3. THE BUCK STOPS HERE – An aphorism about the buck (puck?) which went around the card players: where the buck stopped was the winner (or for the loser to pay?) Made famous by President Harry Truman, who said that the decision on the A-bomb at Nagasaki and Hiroshima was not for the pilot or the bombardier, but for him as the President to make.

4. LIFE BEGINS AT 40 – When one gets his second wind. After Moses, the wandering Jews spent 40 years before Joshua could lead them to the Promised Land. Christians observe the season of Lent; 40 days after Jesus’s Resurrection was His Ascension. In Filipino, it is more emphatic: the 40 days is the Quaresma (emphasis on the numeral 40).

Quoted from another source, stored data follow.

A neutral La vacancy in LaCu4AsP2 (space group P4/nmm) (32-atom cell) was studied in WC, where its average DOS within approximately ±0.4 eV of the Fermi level equals 0.281 states/eV per atom.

orthorhombic TiNiP (Pnma), (100) slab, Ti-terminated, with Ni beneath
functional: r2SCAN
surface energy per unit area: 2.31 J/m2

According to DFT (r2SCAN), MnVAs2Br2 (No. 6) has a maximum atom-resolved spin moment of 3.498 μ_B.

DFT results

HISS run on extra H atom at an interstitial site near the amorphous HfO2/amorphous InGa3Zn2O8 interface, 4.9 Å into the amorphous InGa3Zn2O8 from interface 1, bonded to 1 O at charge +1, bonded to 1 Ga + 1 Zn at charge -1 (remark: one site in one model; one charge is only metastable; a charge may be bound only by the small cell; its depth differs with its charge; the same calculation in HSE06 missed its lab check) finished: ε(+1/0) − E_VBM, a-InGa3Zn2O8 = 6.68 eV
TASK run on extra H atom at an interstitial site near the amorphous Al2O3/amorphous InGa3Zn2O8 interface, 0.6 Å into the amorphous InGa3Zn2O8 from interface 1, bonded to 1 O at charge +1, bonded to 1 Zn at charge -1 (remark: one site in one model; the glass itself may hold the carrier; the same calculation in HSE06 missed its lab check) finished: ε(+1/-1) − E_VBM, a-InGa3Zn2O8 = 2.55 eV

formula; space group; system; theory; result
PbRbP; P63mc, No. 186; constrained to the RbPbAs lattice; DFT-HSE06; "mean distance to the nearest neighbour 2.975 Å; mean distance from the P site to its 3 nearest neighbours 2.794 Å"
ordered Ti0.25Zr0.75O2; P-4m2, No. 115; constrained to the HfZr3O8 lattice; DFT-PBEsol; "mean distance to the nearest neighbour 2.041 Å; mean distance from the Ti site to its 4 nearest neighbours 1.999 Å"
BiOsSr2O6; R-3, No. 148; constrained to the Ba2OsBiO6 lattice; DFT-r2SCAN; "mean distance to the nearest neighbour 2.150 Å; mean distance from the Sr site to its 9 nearest neighbours 2.877 Å"
MgInSnSb; P4mm; on the lattice of MgInSnBi; DFT-PBEsol; "mean distance to the nearest neighbour 3.202 Å; mean distance from the Sb site to its 12 nearest neighbours 3.331 Å"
Calculated properties

Mo1 Nb5 W4 (P4/mmm), (110) facet, 6.8-Å-thick slab
functional: GGA-PBEsol
work function: 4.72 eV

S4 Ta1 W1 (Pmmn), two-dimensional structure, 3 layers thick
functional: HSE06+D3(BJ)
work function: 6.11 eV

HfZrN (P3m1), (11-20) surface, 8.1 Å film
functional: GGA-PBEsol
work function: 3.12 eV

Fe1 Mg1 Sc2 (P4/mmm), (110) facet, 11.0-Å-thick slab
functional: MS1
work function: 3.59 eV

TaCo2Ga (Fm-3m), (110) surface, 8.3 Å film
functional: MS-B86bl
remark: doubtful
work function: 4.52 eV

Cu1 Ni2 Ti1 (Pmmn), (001) facet, 13.1-Å-thick slab
functional: HSE
work function: 4.23 eV

HfIrGe (Pnma), (100) surface, 12.9 Å film
functional: HSEsol
work function: 3.23 eV

N3 Y2 Zr2 (C2/m), (001) facet, 16.6-Å-thick slab
functional: GGA-PBEsol
work function: 3.55 eV

Au4 Ba1 Sr1 (Immm), (100) facet, 7.1-Å-thick slab
functional: HSE
work function: 3.16 eV

α-copper(I) gallium oxide, (10-10) facet, 6.9-Å-thick slab
functional: GGA-PBEsol
work function: 5.65 eV

Au3 Cu1 Hf2 (P4mm), (110) facet, 7.4-Å-thick slab
functional: GGA-PBEsol
work function: 4.48 eV

Pd1 Ti1, (100) thin film, film thickness ~11 Å
functional: DFT-LDA
work function: 4.47 eV

Co1 Cu1 Pd1 Sn1 (P3m1), (11-20) facet, 5.8-Å-thick slab
functional: r²SCAN
work function: 4.41 eV

Co1 Cu1 Pt2 (R-3m), (11-20) facet, 13.4-Å-thick slab
functional: DFT-LDA
work function: 4.99 eV

Fe5Ni7 (C2/m), (100) surface, 15.8 Å film
functional: GGA-PBEsol
work function: 4.75 eV

Nb2IrPdSi2 (Pmc21), (010) surface, 22.0 Å film
functional: vdW-DF3-opt1
work function: 4.61 eV

ScAgGe (P-6m2), (11-20) surface, 4.3 Å film
functional: GGA-PBEsol
work function: 4.25 eV

Ca3 Pd1, (010) thin film, thickness ~10 Å, Ba replacing the outermost Ca atoms
functional: GGA-PBEsol
work function: 2.27 eV

Au1 Mg1 Sb1 (F-43m), (110) facet, 9.1-Å-thick slab
functional: r2SCAN+D3(BJ)
work function: 4.01 eV

Ta3Al, (010) film, about 10 Å thick (on the ordered crystal's own axes), with Ga for the outermost Al
functional: HSE
work function: 4.49 eV

C1 N2 Zr6 (P-31m), (10-10) facet, 4.9-Å-thick slab
functional: SOGGA
work function: 3.07 eV

ZrTi4Ir (C2/m), (100) surface, 8.1 Å film
functional: r²SCAN
work function: 3.50 eV

In2 Ti3, (10-11) thin film, ~8 Å thick ({411} of the parent cubic lattice), outermost In replaced by Al
functional: GGA-PBEsol
work function: 4.14 eV

TiPdNiAl (F-43m), (110) surface, 10.6 Å film
functional: HSE
work function: 4.26 eV

heterogenite-3R (HCoO2), (10-10) facet, 6.6-Å-thick slab
functional: r2SCAN+rVV10
work function: 5.13 eV

Ir1 Ti1 Zn2 (F-43m), (110) facet, 8.6-Å-thick slab
functional: GGA-PBEsol
remark: doubtful: the cells may differ in a second way, such as a distortion that only some of them made, so their differences needn't come from the stated change
work function: 4.39 eV

Mo4 Nb1 W2 (I4mm), (100) facet, 7.9-Å-thick slab
functional: r2SCAN+SOC
work function: 3.97 eV

Hf3 In2 Pd1 Pt2 Zn1 (Amm2), (010) facet, 19.3-Å-thick slab
functional: HSE03
work function: 4.31 eV

Fe1 Hf4 Pt1 (P4/mcc), (101) facet, 4.2-Å-thick slab
functional: r²SCAN
work function: 3.74 eV

Rh1 Sr1 Zn1, (100) thin film, ca. 9 Å thick, in the ordered crystal's own setting
functional: GGA-PBEsol
work function: 3.17 eV

Ba1 Pt2 Zn2 (I4/mmm), (100) facet, 10.8-Å-thick slab
functional: AM05
work function: 2.78 eV

Nb2WMo2S10 (Cm), sheet, 2 layers
functional: OFR2
work function: 5.82 eV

First-principles data

- BaCl2, film, in (10-10) orientation,, about 14 Å thick, with I for the outermost Cl: HSE06@PBE ionisation energy 7.07 eV
- AlIn3P4 (P-43m): CHGNet 0.3.0 (machine-learned potential) shear sound speed (polycrystalline) 1.352 km/s, elastic-constant Debye temperature T_D 157.2 K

DFT results

- amorphous InGaZnO4 (cooled at 270 K/ps), In atom (bonded to 5 O; 3.38 Å from the defect) at interstitial H (charge +1; as a hydroxyl; nearest metals In at 2.5 Å, Zn at 2.5 Å, Zn at 2.7 Å, Zn at 2.7 Å and In at 2.7 Å): DFT-r2SCAN (remark: such values missed their lab check, which had only other elements; a learned potential made the glass) C_Q(¹¹⁵In) 371 MHz, asymmetry ηQ of the quadrupole coupling tensor 0.10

We observe 40 days of mourning before celebrating the life, of our dearly departed. We have a special word in Tagalog for the transition of life, (which is not found in the English language): “Sumakabilang buhay.” It is the perfection of our being. Fr. Blas assured that on this 40th day, Joel has achieved the perfection of the life for which he was born.

I believe that the light passages of Fr. Blas‘ homily must have touched everyone listening, and most of all my sister Nene for whom it was intended – that her first-born Joel has entered into the bosom of Abraham.

I express the hope that Nene recovers her luster, that her Joel looks with affection benignly on all of us from above, and is happy for both his parents, and wants her to get back her zing and embrace life – including her wonderful physical fitness program of ballroom dancing.